UNITED STATES COURT OF APPEALS FOR THE SIXTH CIRCUIT
Dec 4, 2015
No. 14-6201 (6th Cir. Dec. 4, 2015)

Summary

finding harmless error because "even if the contested amount were excluded from the loss calculation, the total loss would still exceed $2.5 million and Johnston would be subject to the same 18-level enhancement"

Summary of this case from United States v. Hills

Opinion

No. 14-6201 No. 15-5109

12-04-2015

UNITED STATES OF AMERICA, Plaintiff-Appellee, v. SETH JOHNSTON, Defendant-Appellant.

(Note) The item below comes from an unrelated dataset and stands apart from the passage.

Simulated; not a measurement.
{"formula": "Ba2InO3I", "space_group": "P4/nmm", "property": "Bader charges", "method": {"name": "r²SCAN+rVV10, with Bader's analysis of the density", "program": "our DFT code", "known_error": "In our tests on over 100 crystals, our DFT code's and VASP's mean charges of an element differed by 0.01 e in the median, and by about 0.3 e at most, in perchlorates, where our DFT code's match a calculation with all the electrons."}, "notes": ["A Bader charge is not an oxidation state: in a salt it's usually smaller, and in an alloy it also counts how the atoms share the space.", "Our own script averages the atoms' charges, and gives any maximum of the density on a bond between two like atoms of a non-metal or metalloid to those atoms.", "The values leave out spin–orbit coupling.", "The remaining notes are on the crystal's structure and ground state.", "The gap of an oxide of Zn, Cd, In or tetravalent Sn in r²SCAN+rVV10 is often half the real one.", "With spin–orbit coupling a gap in r²SCAN+rVV10 is usually too narrow, so it needn't be nearer the real one than the gap without."], "structure": {"origin_choice": 2, "cell": {"a": 4.26, "c": 16.757}, "sites": [["Ba", "2c", 0.25, 0.25, 0.0845], ["Ba", "2c", 0.25, 0.25, 0.3116], ["In", "2c", 0.25, 0.25, 0.8096], ["O", "2c", 0.25, 0.25, 0.9338], ["O", "4f", 0.75, 0.25, 0.2104], ["I", "2c", 0.25, 0.25, 0.5869]], "relaxed_in": "r²SCAN+rVV10", "starting_structure": "a calculated one, made by putting other elements into a structure from the Materials Project or the Crystallography Open Database and relaxing it with the learned potential PET-OMat"}, "values": {"mean_charges_e": {"Ba": 1.52, "In": 1.83, "O": -1.38, "I": -0.72}, "mean_basin_volumes_Å3": {"Ba": 24.4, "In": 12.6, "O": 15.2, "I": 45.2}}, "ground_state": {"method": "r²SCAN+rVV10", "program": "our DFT code", "energy_above_hull_meV_per_atom": 0, "magnetic_order": "none"}, "run_times": {"this_property": ["Our DFT code, r²SCAN+rVV10 single point with Bader charges (14 atoms, 144 k-points): 56 s on 4 vCPUs (Intel Xeon)."]}}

NOT RECOMMENDED FOR FULL-TEXT PUBLICATION
File Name: 15a0790n.06 ON APPEAL FROM THE UNITED STATES DISTRICT COURT FOR THE EASTERN DISTRICT OF KENTUCKY BEFORE: COLE, Chief Judge; SUTTON, Circuit Judge; BELL, District Judge. PER CURIAM. Seth Johnston appeals his sentence.

The Honorable Robert Holmes Bell, United States District Judge for the Western District of Michigan, sitting by designation. --------

Johnston, a former attorney, pleaded guilty to two counts of mail fraud, in violation of 18 U.S.C. § 1341, wire fraud, in violation of 18 U.S.C. § 1343, conspiracy to obstruct justice, in violation of 18 U.S.C. § 1512(k), conspiracy to distribute synthetic marijuana, in violation of 21 U.S.C. §§ 841(a)(1) and 846, and attempting to evade or defeat a tax, in violation of 26 U.S.C. § 7201. Johnston's crimes, as relevant to this appeal, included several fraudulent schemes. In one scheme, Johnston's former law firm was hired to assist with collecting on a judgment that hundreds of plaintiffs obtained in a class action lawsuit. Johnston diverted for his personal use the proceeds of certain checks that were intended to satisfy a portion of the judgment. In another scheme, Johnston, who was hired to represent the estate of a deceased individual, hid assets and diverted money from the rightful heirs for his own benefit and for the benefit of the estate's executor. In the final scheme, Johnston misappropriated his client's funds that he was given access to for the purpose of establishing several limited liability companies and bank accounts.

The district court determined that, based on his total offense level of 41 and criminal history category of II, Johnston's guidelines range of imprisonment was 360 months to life. The court varied downward, however, and sentenced Johnston to an aggregate term of 240 months in prison. Johnston appealed his sentence, and the appeal was docketed as Case No. 14-6201. The district court subsequently entered a restitution order. Johnston appealed the order, and his appeal was docketed as Case No. 15-5109. The appeals have been consolidated for submission.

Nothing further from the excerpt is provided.